Now that we have the address, we can add our overwrite code like in the first example. First we’ll calculate the jump from our call to Func1 to our Func2 function. Then we’ll make a call to that from bytecode: 0xE8 0x00 0x00 0x00 0x00 where the last 4 bytes are the distance to jump from that call to Func1. The area to be overwritten needs to have its permissions modified by VirtualAllocEx, but after that everything will be ready to go and the code should execute Func2.

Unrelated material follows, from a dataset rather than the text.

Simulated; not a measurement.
{"formula": "CaPdAs2", "space_group": "Cmcm", "property": "optical response and colour of a metal", "method": {"name": "r²SCAN", "program": "dft", "known_error": "In our tests on 21 metals, its reflectance near 633 nm missed the measured one by 4 percentage points in the median, but by 19 to 28 in copper, TiN and AuAl₂, and in an earlier test by 38 in VN."}, "notes": ["The spectrum is that of independent particles, without local fields or spin–orbit coupling. The free electrons' damping isn't calculated, but taken as 0.1 eV. The transitions between bands are smeared by 0.1 eV, and their lifetimes, which would smooth peaks and dips, are left out.", "A reflectance is a flat surface's at normal incidence, and the colour is that of its mirror reflection in daylight. They and ε are means over polarisations. The film is free-standing and has that mean ε, and the sunlight is AM1.5G. The sphere is far smaller than the wavelength, and a value for a range is a mean over photon energy. The dip is the lowest clear local minimum from 390 to 750 nm, and its place is only rough.", "The lowest plasmon is taken as the first energy at which ε₁ rises through zero with an ε₂ under 2, or under 5 if that zero is sharp. The strongest peak of energy loss can lie far higher. Over 8 eV ε₁ often grazes zero, so the plasmon can be many eV wide, and another zero could have counted. Its energy hasn't been tested against measurement."], "values": {"unscreened_plasma_energy_of_free_electrons_eV": 2.81, "least_unscreened_plasma_energy_over_polarisations_eV": 2.55, "polarisation_of_plasmon_and_onset": "along a", "lowest_plasmon_eV": 16.78, "interband_onset_eV": null, "reflectance_percent": {"450 nm": 47, "550 nm": 42, "633 nm": 40, "650 nm": 39}, "permittivity_at_633_nm": {"ε1": 10, "ε2": 12}, "dip_in_reflectance": {"wavelength_nm": 650, "reflectance_percent": 39}, "interband_ε2": {"0.5 eV": 7.1, "0.75 eV": 4.2, "1 eV": 10, "1.25 eV": 17, "1.5 eV": 14, "2 eV": 12, "3 eV": 13, "5 eV": 9.2}, "colour_CIELAB": {"L*": 71, "a*": 0, "b*": -6, "C*": 6}, "sunlight_absorbed_by_an_opaque_piece_percent": 57, "daylight_through_a_10_nm_film_percent": 30, "width_of_hyperbolic_range_eV": 0.0, "absorption_of_a_small_sphere_in_water_um2_per_um3": {"400 to 700 nm": 12, "700 to 1350 nm": 4.9}, "mean_interband_ε2_from_800_to_2500_nm": 11}, "structure": {"cell": {"a": 3.974, "b": 11.615, "c": 7.318}, "sites": [["Ca", "4c", 0, 0.1508, 0.25], ["Pd", "4c", 0, 0.8853, 0.25], ["As", "8f", 0, 0.3976, 0.0409]], "relaxed_in": "r²SCAN", "starting_structure": "a calculated one from the Alexandria database"}, "ground_state": {"method": "r²SCAN", "program": "dft", "energy_above_hull_meV_per_atom": 62, "magnetic_order": "none"}, "notes_on_the_results": {"notes": ["The free electrons' plasma energy is 2.81 eV (3.0 along a, 2.5 along b and 2.8 along c). The plasmon is given for light polarised along a, where the crystal conducts best. That polarisation's ε₁ first rises through zero at 0.72 eV, but with an ε₂ of 5.7 that is too damped to count as a plasmon. The lowest zero that is sharp, or has little loss, is the plasmon at 16.78 eV.", "Up to 8 eV, the mean ε₂ of the transitions between bands has local peaks of 17 at 1.3 eV and 16 at 2.6 eV. For light polarised along a, the ε₂ of the transitions between bands is already over 1 at 0.3 eV, the lowest energy that is looked at, so no onset is given. A clear window, in which it stays under 1 just above the plasmon, is looked for only where the plasmon lies under 5 eV.", "At 633 nm, by axis, ε is 11 + 15i along a, 16 + 12i along b and 3.9 + 8.2i along c. Depending on the polarisation, it reflects 44% along a, 42% along b and 33% along c, a contrast of 11 points.", "Between 0.5 and 5 eV, a small sphere of it in water absorbs with its most prominent peak at 0.67 eV, where its cross-section for each volume is 7.3 μm² per μm³ and ε is −4.5 + 6.8i for the polarisation that absorbs most. By 5 eV that cross-section has risen further, to 53. The sphere's plasmon needs ε₁ near −3.5 and a small ε₂.", "From 2.53 eV to 4.09 eV, ε₁ is negative for one polarisation and positive for another, and that is the widest of several such stretches. But to count as hyperbolic it has to be larger in size than ε₂ in both, and no such range is 0.05 eV wide. Within that stretch it comes nearest at 3.16 eV, where ε is −2.2 + 10i along a, 1.3 + 14i along b and 6.6 + 9.8i along c."]}, "run_times": {"this_property": ["r²SCAN single point with independent-particle optics (8 atoms, 384 k-points, 129 bands, k·p interpolation between the k-points): 2.6 min on 4 vCPUs (Intel Xeon)."]}}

// dllmain.cpp : Defines the entry point for the DLL application.
#include “pch.h”
#include <iostream>
#include <Psapi.h>
extern “C” _declspec(dllexport) void Func2()
{
    std::cout << "Hello from Func2!\n";
    std::cout << "This is from the detoured DLL, there are no calls to me normally!\n";
}
BOOL APIENTRY DllMain(HMODULE hModule,
    DWORD ul_reason_for_call,
    LPVOID lpReserved
)
{
    unsigned long addr = (unsigned long)& Func2;
    unsigned long baseaddr;
    unsigned long addr_func1call;
    unsigned long jmp;
    DWORD old;
    BYTE overwrite[5] = { 0xE8, 0x00, 0x00, 0x00, 0x00 };
    HANDLE hProc;
    HMODULE hModules[1024];
    DWORD lpcbNeeded;
    MODULEINFO lpmodinfo;
    TCHAR szModName[MAX_PATH];
    switch (ul_reason_for_call)
    {
    case DLL_PROCESS_ATTACH:
        std::cout << "Attached!\n";
        hProc = OpenProcess(PROCESS_ALL_ACCESS, FALSE, GetCurrentProcessId());
        EnumProcessModules(hProc, hModules, sizeof(hModules), &lpcbNeeded);
        for (int i = 0; i < (lpcbNeeded / sizeof(HMODULE)); ++i)
        {
            GetModuleFileNameEx(hProc, hModules[i], szModName, sizeof(szModName) / sizeof(TCHAR));
            if (lstrcmpW(szModName, L”.exe”) != -1)
            {
                GetModuleInformation(hProc, hModules[i], &lpmodinfo, sizeof(lpmodinfo));
                baseaddr = (unsigned long)lpmodinfo.lpBaseOfDll;
                std::cout << "Base: 0x" << std::hex << baseaddr << std::endl;
                addr_func1call = baseaddr + 0x12610;
                std::cout << "call target_application.11107D: 0x" << std::hex << addr_func1call << std::endl;
                jmp = addr – addr_func1call – 5;
                std::cout << "Jump distance: 0x" << std::hex << jmp + 5 << std::endl;
                std::cout << "Jump destination: 0x" << std::hex << addr_func1call + (jmp + 5) << std::endl;
                std::cout << "Func2 location: 0x" << std::hex << addr << std::endl;
                break;
            }
        }
        VirtualProtectEx(GetCurrentProcess(), (LPVOID)addr_func1call, 5, PAGE_EXECUTE_READWRITE, &old);
        memcpy(overwrite + 1, &jmp, 4);
        memcpy((LPVOID)addr_func1call, overwrite, 5);
        std::cout << "Detoured: " << "0x" << std::hex << addr_func1call << std::endl;
    case DLL_THREAD_ATTACH:
    case DLL_THREAD_DETACH:
    case DLL_PROCESS_DETACH:
        break;
    }
    return TRUE;
}

Execution of Func2, just as expected. This methodology can be applied to tons of different applications and use cases. Anything from bypassing application security to installing additional functionality can be done through the usage of Function Detouring. The major limiting factors only being the elevation of the process, potential Windows blocking hooks, live checksum detection, and portability. Aside from these issues, Function Detouring makes an essential technique for any reverse engineer, exploit developer, game hacker or other similar skillset.